Other artists deserve praise: David Coral does steady and intelligent work as the older Serenelli (though the play too often makes him just a vehicle for exposition).  Christian Bardin is lovely as the journalist as she unexpectedly but convincingly turns shrill and judgmental.  Ellen Apel is excellent as the Goretti’s officious but loving mother Assunta.  Composer Nicholas Lemme has created some interesting semi-dissonant, Gregorian chant inflected b.g. music.

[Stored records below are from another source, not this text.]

Neural-network predictions for possibly hypothetical materials (not simulated directly)

In0.1875Al0.8125N/Mg0.1875Zn0.8125O on Al0.75Ga0.25N(0001) by ML-HSE06+SOC (remark: this method failed a lab check) -> conduction band step from In0.1875Al0.8125N to Mg0.1875Zn0.8125O -0.41 eV
junction between In0.25Al0.0625Ga0.6875As and MgS, strained to InP (001) by ML-HSE06+SOC (remark: this method failed a lab check) -> conduction band step from In0.25Al0.0625Ga0.6875As to MgS 1.01 eV
junction between AlSb and Cd0.875Mg0.125S0.4375Se0.5625, strained to GaSb (001) by ML-HSE06+SOC (remark: this method failed a lab check) -> conduction band step from AlSb to Cd0.875Mg0.125S0.4375Se0.5625 -1.14 eV
junction between In0.1875Ga0.8125P0.5Sb0.5 and In0.0625Al0.3125Ga0.625As, strained to GaAs (001) by ML-HSE06+SOC (remark: this method failed a lab check) -> conduction band step from In0.1875Ga0.8125P0.5Sb0.5 to In0.0625Al0.3125Ga0.625As -0.07 eV
junction between InxAl1−xAs (x = 0.875) and In0.625Al0.375As0.625P0.375, strained to ZnTe (001) by ML-HSE06+SOC (remark: this method failed a lab check) -> conduction band step from In0.875Al0.125As to In0.625Al0.375As0.625P0.375 0.48 eV
junction between AlxGa1−xAs (x = 0.8125) and AlAs, strained to InP (001) by ML-HSE06+SOC (remark: this method failed a lab check) -> conduction band step from Al0.8125Ga0.1875As to AlAs -0.06 eV
junction between Al0.625Ga0.375As0.5Sb0.5 and In0.125Ga0.875As0.125Sb0.875, strained to InP (001) by ML-HSE06+SOC (remark: this method failed a lab check) -> conduction band step from Al0.625Ga0.375As0.5Sb0.5 to In0.125Ga0.875As0.125Sb0.875 -0.31 eV
junction between GaP and GaAs1−xPx (x = 0.375), strained to Ge (110) by ML-HSE06+SOC (remark: this method failed a lab check) -> conduction band step from GaP to GaAs0.625P0.375 0.02 eV
junction between AlxGa1−xAs (x = 0.6875) and AlAs1−xPx (x = 0.8125), strained to GaAs (001) by ML-HSE06+SOC (remark: this method failed a lab check) -> conduction band step from Al0.6875Ga0.3125As to AlAs0.1875P0.8125 -0.54 eV
junction between In0.375Al0.375Ga0.25As and Al0.75Ga0.25As0.25Sb0.75, strained to In0.875Al0.125As (001) by ML-HSE06+SOC (remark: this method failed a lab check) -> conduction band step from In0.375Al0.375Ga0.25As to Al0.75Ga0.25As0.25Sb0.75 0.81 eV
junction between Si0.46875Ge0.5Sn0.03125 and Si, strained to Si0.59Ge0.41 (001) by ML-HSE06+SOC (remark: this method failed a lab check) -> conduction band step from Si0.46875Ge0.5Sn0.03125 to Si -0.43 eV
In0.875Al0.125Sb/In0.8125Al0.1875Sb on MgTe(110) by ML-HSE06+SOC (remark: this method failed a lab check) -> conduction band step from In0.875Al0.125Sb to In0.8125Al0.1875Sb 0.06 eV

At the ML-r2SCAN+rVV10 level, Mo(110) on Nb-ended Nb2AlC(0001) (211 MAX structure) (remark: this method failed a lab check) shows a work of separation of 5.43 J/m². At the ML-r2SCAN+rVV10 level, the Zn(0001)–YTaO4(010) interface (remark: this method failed a lab check) shows a work of separation of 0.42 J/m².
| compound | symmetry | method | real permittivity ε′ at 633 nm |
|---|---|---|---|
| AgSi2 | P6222, hexagonal | ML-r2SCAN | 8.8 |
* La3Th2Hg4BO14 in Pmn21: ML-HSE06 with spin-orbit coupling predicted band gap 2.37 eV
* CsAlS2 in Immm: ML-r2SCAN+rVV10 (remark: without LO-TO splitting) top optical phonon 509 cm-1
* a-Hf0.9Al0.1O1.95 on an InAlAs2 substrate: ML-r2SCAN with hybrid band edges (remark: a learned potential made the glass; this method failed a lab check) electron barrier 1.89 eV
* SrCo3Te6 in P-31m, V_Sr (q = 0) defect, Sr-rich limit: ML-r2SCAN meta-GGA defect formation energy 3.82 eV
* Ru2B3 on top of CdTe(001): ML-r2SCAN meta-GGA interface energy 1.32 J/m²
* Mn3Fe3SiGe2 in Fmm2: ML-r2SCAN meta-GGA bulk modulus 133 GPa
* P63/mmc InGaO3(11-20) on Cmc21 SrBi2Ta2O9(100): ML-r2SCAN+rVV10 with HSE06 band edges valence offset (film less substrate) -0.29 eV
* ThMoB4 in P-3m1: ML-r2SCAN, quasi-harmonic to first order mean linear thermal expansion at 300 K by r2SCAN 5.6 10⁻⁶/K
* Ca5Ru2N6 (1 0 -1) surface in C2/c: ML-r2SCAN meta-GGA surface energy 0.89 J/m2
* Cr2Sn3As3 in Cmmm: ML-r2SCAN meta-GGA energy of formation -0.08 eV/atom
* Cs2Hf9Sc9N19 in P3m1: ML-r2SCAN meta-GGA bulk modulus 182 GPa
* Sr2In3Ge5 (1 0 1) surface in Ibam: ML-r2SCAN meta-GGA work function 3.77 eV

Estimates from a network trained on simulations (not first-principles results)

ML-r²SCAN gives Sr2Zn2PtO6 [I-4] (at 300 K) a Wigner coherence term as a percentage of total κL of 22.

Q: What does ML-r2SCAN+D3 give for glassy Ge₁₈As₂₇Se₁₁S₄₄ (at.%) (remark: a learned potential made the glass)?
A: The E_form is -0.14 eV/atom.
At the ML-r2SCAN with HSE06's shift level, amorphous Zn52B48 oxide (remark: a learned potential made the glass; this method failed a lab check) shows an estimated Tauc optical gap of 4.18 eV.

Output of a DFT surrogate (not simulated directly)

Compound & Symmetry & Theory & Predicted E_onset − Eg [eV] \\
\hline
PbGeTeO6 & P312 & ML-r²SCAN shifted to the HSE06 gap & 0.453 \\
copper pyrovanadate & C2/m, no. 12 & ML-r²SCAN+U shifted to the HSE06 gap & 0.127 \\
Na₂TiV₂O₆ & C2/m, no. 12 & ML-r²SCAN+U shifted to the HSE06 gap & 0.149 \\
Y₂PdF₈ & P2₁/m, no. 11 & ML-r²SCAN+rVV10 shifted to the HSE06 gap & 0.080 \\
C₁₂H₁₈Cl₂N₂PdO & P-1, no. 2 & ML-r²SCAN+rVV10 shifted to the HSE06 gap & 0.165 \\
Ir2S3 & Pbcn & ML-r²SCAN shifted to the HSE06 gap & 0.285 \\
Ru(NH₃)₄(HSO₃)₂ & P2₁/c, no. 14 & ML-r²SCAN+rVV10 shifted to the HSE06 gap & 0.221 \\
CsGdMnSe₃ & Cmcm, no. 63 & ML-r²SCAN+rVV10 shifted to the HSE06 gap & 0.140 \\
RaV₄O₈ & C2/m, no. 12 & ML-r²SCAN shifted to the HSE06 gap & 0.092 \\
Rb₃PuF₇ & Cm, no. 8 & ML-r²SCAN+U shifted to the HSE06 gap & 2.039 \\
C₂₂H₄F₁₀N₄O₂ & P-1, no. 2 & ML-r²SCAN+rVV10 shifted to the HSE06 gap & 0.090 \\
Zn₂NCl & Pna2₁, no. 33 & ML-r²SCAN shifted to the HSE06 gap & 0.233 \\
Ag₂BiGaSe₄ & Pmn2₁, no. 31 & ML-r²SCAN shifted to the HSE06 gap with spin–orbit coupling & 0.244 \\
InZrSe3 & P-3m1 & ML-r²SCAN+rVV10 shifted to the HSE06 gap & 0.614 \\
CaBi2P2F4 & I4/mmm & ML-r²SCAN shifted to the HSE06 gap & 0.636 \\
Ra₂ScInSe₅ & Cmc2₁, no. 36 & ML-r²SCAN+rVV10 shifted to the HSE06 gap & 0.131 \\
formula & symmetry & theory & C$_{33}$ [GPa] \\
\hline
Ca3Au2In3 & P-62m & ML-DFT (r2SCAN) & 64 \\
Zr$_{3}$Co$_{2}$Ge$_{3}$ & C2/m & ML-DFT (r2SCAN) & 256 \\
Ta3Al2 & P4/mbm & ML-DFT (r2SCAN) & 279 \\
HfTiSe & I4/mmm & ML-DFT (r2SCAN) & 175 \\
La$_{2}$GaGe$_{2}$ & C2/c & ML-DFT (r2SCAN) & 122 \\
Y$_{2}$Ga$_{4}$Cu$_{4}$Ni & P6$_{3}$mc & ML-DFT (r2SCAN) & 177 \\
Mg2MoW & P1 & ML-DFT (r2SCAN) & 156 \\
Sr$_{2}$Ge$_{3}$Te$_{5}$S$_{2}$ & P2$_{1}$/c & ML-DFT (r2SCAN) & 46 \\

Estimates, from a fitted model

For each compound: ML-estimated band gap energy [electron-volts]; ML-estimated bulk modulus [GPa]
Cs2 Cu3 Dy1 S4: 2.2 42.4
BeCu$_2$SnS$_4$: 1.7 80
LiCu$_{2.55}$Tl$_{0.45}$TiS$_4$: 1.8 49.9
CuInS0.46Se1.54: 1.1 59
Na2Ca2S3O12: 7.5 47.1
K$_{0.25}$Cs$_{0.75}$FeSe$_2$: 0.9 19.7
Li₀.₉₅Na₀.₀₅CdPS₄: 3.3 32.3
RuAs1.9Sb0.1: 0.75 150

Crystal & Symmetry & Method & Im ε_inter at ħω = 1.25 eV \\
\hline
KAgCd & #44 & ML-DFT (r2SCAN) & 20.0 \\
BaSn5 & #216 & ML-DFT (r2SCAN) & 40.2 \\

{"compound": "bilayer O (group 64)", "method": "ML-r²SCAN+rVV10", "remark": "this method failed a lab check", "separation work [J/m^2]": 0.371}
{"compound": "Ag3SbO3 (11-20) surface", "space_group": "No. 161", "method": "ML-r²SCAN+rVV10", "specific surface energy [J/m^2]": 0.67}
{"compound": "hexagonal MoS2(0001)/cubic ZrO2(111) stack", "method": "ML-r²SCAN+rVV10", "remark": "this method failed a lab check", "interface separation energy [J/m^2]": 0.39}
{"compound": "GdCuHg7Zn7Br8S8", "space_group": "Cm", "system": "(31-1) surface", "method": "ML-r²SCAN+rVV10", "specific surface energy [J/m^2]": 0.37}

FeWO4 [Cmmm]
functional: ML-PBEsol+U, on the structure from r2SCAN+U
electronic permittivity: 7.40

TiSiSbPt2Rh [F-43m, cubic]
functional: ML-DFT-r2SCAN
electronic permittivity: 19.9

CuGaS2 (copper gallium sulfide) [Pna21, orthorhombic]
functional: ML-DFT-r2SCAN
electronic permittivity by r2SCAN: 7.38

CaCdGa4Sn2N8 [P21/c]
functional: ML-DFT-HSE06
electronic permittivity: 5.76

Sr3La2Mn2Cr3As3O26 [P312, trigonal]
functional: ML-r2SCAN+U and PBEsol+U
electronic permittivity: 5.36

C10H17NO [P-1, triclinic]
functional: ML-r2SCAN+U and HSE06
electronic permittivity: 2.54

Ba6Li3Ca3Zn6As11 [P63/mmc, hexagonal]
functional: ML-DFT-r2SCAN
electronic permittivity by r2SCAN: 9.9

Sr3Ga(BO3)3 [R-3]
functional: ML-DFT-r2SCAN
electronic permittivity by r2SCAN: 3.08

B4H7C9N13 [Pnc2, orthorhombic]
functional: ML-DFT-r2SCAN
electronic permittivity by r2SCAN: 2.69

Li5Hf2F13 [Fddd, orthorhombic]
functional: ML-DFT-r2SCAN
electronic permittivity: 2.19

Zn3GaB6PO12 [R3m]
functional: ML-DFT-r2SCAN
electronic permittivity: 3.45

Sb2O5 (antimony pentoxide) [C2/c, monoclinic]
functional: ML-DFT-HSE06
electronic permittivity: 4.15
# Properties predicted by machine learning for real and hypothetical materials (not calculations)

When the Pd(110)–GaS monolayer interface is calculated with ML-r²SCAN+rVV10, the unrelaxed work of adhesion is 1.3 J m-2. We ran ML-r²SCAN+rVV10 on monolayer antimonene on Mg(10-10) and found that its unrelaxed work of adhesion is 0.6 J m-2. When the TaN(100)–antimonene monolayer interface is calculated with ML-r²SCAN+rVV10, the unrelaxed work of adhesion is 2.3 J m-2. We ran ML-r²SCAN+rVV10 on the CuZn(110)–GaSe monolayer interface and found that its unrelaxed work of adhesion is 0.3 J m-2. When the AuIn2(111)–ZrS3 monolayer interface is calculated with ML-r²SCAN+rVV10, the unrelaxed work of adhesion is 0.4 J m-2. We ran ML-r²SCAN+rVV10 on monolayer MoSi2N4 on Co(0001) and found that its unrelaxed work of adhesion is 0.5 J m-2. When the NiTe2–ZrSe3 monolayer interface is calculated with ML-r²SCAN+rVV10, the unrelaxed work of adhesion is 0.4 J m-2. We ran ML-r²SCAN+rVV10 on monolayer MoSe2 on VN(100) and found that its unrelaxed work of adhesion is 0.6 J m-2. When the VS2–BiOI monolayer interface is calculated with ML-r²SCAN+rVV10, the unrelaxed work of adhesion is 0.3 J m-2. We ran ML-r²SCAN+rVV10 on the Hf(10-10)–HfS2 monolayer interface and found that its unrelaxed work of adhesion is 2.7 J m-2. We ran ML-r²SCAN+rVV10 on the Pd(110)–MoSi2N4 monolayer interface and found that its unrelaxed work of adhesion is 0.7 J m-2. When the Nb2CS2–TiS3 monolayer interface is calculated with ML-r²SCAN+rVV10, the unrelaxed work of adhesion is 0.3 J m-2. We ran ML-r²SCAN+rVV10 on the Cu3Au(111)–Sb2Te3 monolayer interface and found that its unrelaxed work of adhesion is 1.0 J m-2. We ran ML-r²SCAN+rVV10 on the Pt(111)–BiOCl monolayer interface and found that its unrelaxed work of adhesion is 0.5 J m-2. When the Ir(100)–ZrS3 monolayer interface is calculated with ML-r²SCAN+rVV10, the unrelaxed work of adhesion is 3.2 J m-2. We ran ML-r²SCAN+rVV10 on the Ag(111)–GaSe monolayer interface and found that its unrelaxed work of adhesion is 0.5 J m-2. We ran ML-r²SCAN+rVV10 on the Zn(0001)–PdS2 monolayer interface and found that its unrelaxed work of adhesion is 0.5 J m-2. When the TiSe2–SnS2 monolayer interface is calculated with ML-r²SCAN+rVV10, the unrelaxed work of adhesion is 0.2 J m-2. We ran ML-r²SCAN+rVV10 on the Pd(100)–ZrS3 monolayer interface and found that its unrelaxed work of adhesion is 2.3 J m-2. We ran ML-r²SCAN+rVV10 on monolayer BiOI on AuAl2(111) and found that its unrelaxed work of adhesion is 0.3 J m-2. We ran ML-r²SCAN+rVV10 on the Pd(111)–SnSe monolayer interface and found that its unrelaxed work of adhesion is 2.0 J m-2. We ran ML-r²SCAN+rVV10 on the Fe(110)–InSe monolayer interface and found that its unrelaxed work of adhesion is 2.3 J m-2. We ran ML-r²SCAN+rVV10 on the TiS2–WSi2N4 monolayer interface and found that its unrelaxed work of adhesion is 0.3 J m-2. We ran ML-r²SCAN+rVV10 on the PdBi2–BiOBr monolayer interface and found that its unrelaxed work of adhesion is 0.3 J m-2.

Properties predicted by machine learning (not calculations).

formula & space group & system & method & E_surf [J m⁻²] \\
\hline
Zn2Pd3Mg3 & Immm, No. 71 & (101) face & ML-r2SCAN & 1.26 \\
Nb3B2C2 & P-4m2, No. 115 & (110) face & ML-r2SCAN & 1.83 \\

There is a vital question at the center of this play: how could a merciful God permit such horror?  Is Goretti the virgin somehow more virtuous, and a better Christian, because she doesn’t give in to her attacker (unlike the hundreds of thousands of rape victims around the planet)?  I, an unapologetic unbeliever, didn’t care about, or even fully comprehend this question.  But if God is an integral presence in your life, the issue might have genuine resonance.  No matter what you believe, though, there is no question but that Mercy Unrelenting generates real power.

It’s not a perfect play.  It’s long and could, in my not-so-humble opinion, benefit from having 20-30 minutes taken out of it.  It’s also extremely past tense.  But it’s undeniably powerful.

Check out this theater.  Open Window performs at an out-of-the-way venue (1313 Chestnut Ave, behind the basilica).  The small arena space is a beaut – and the seats are comfortable.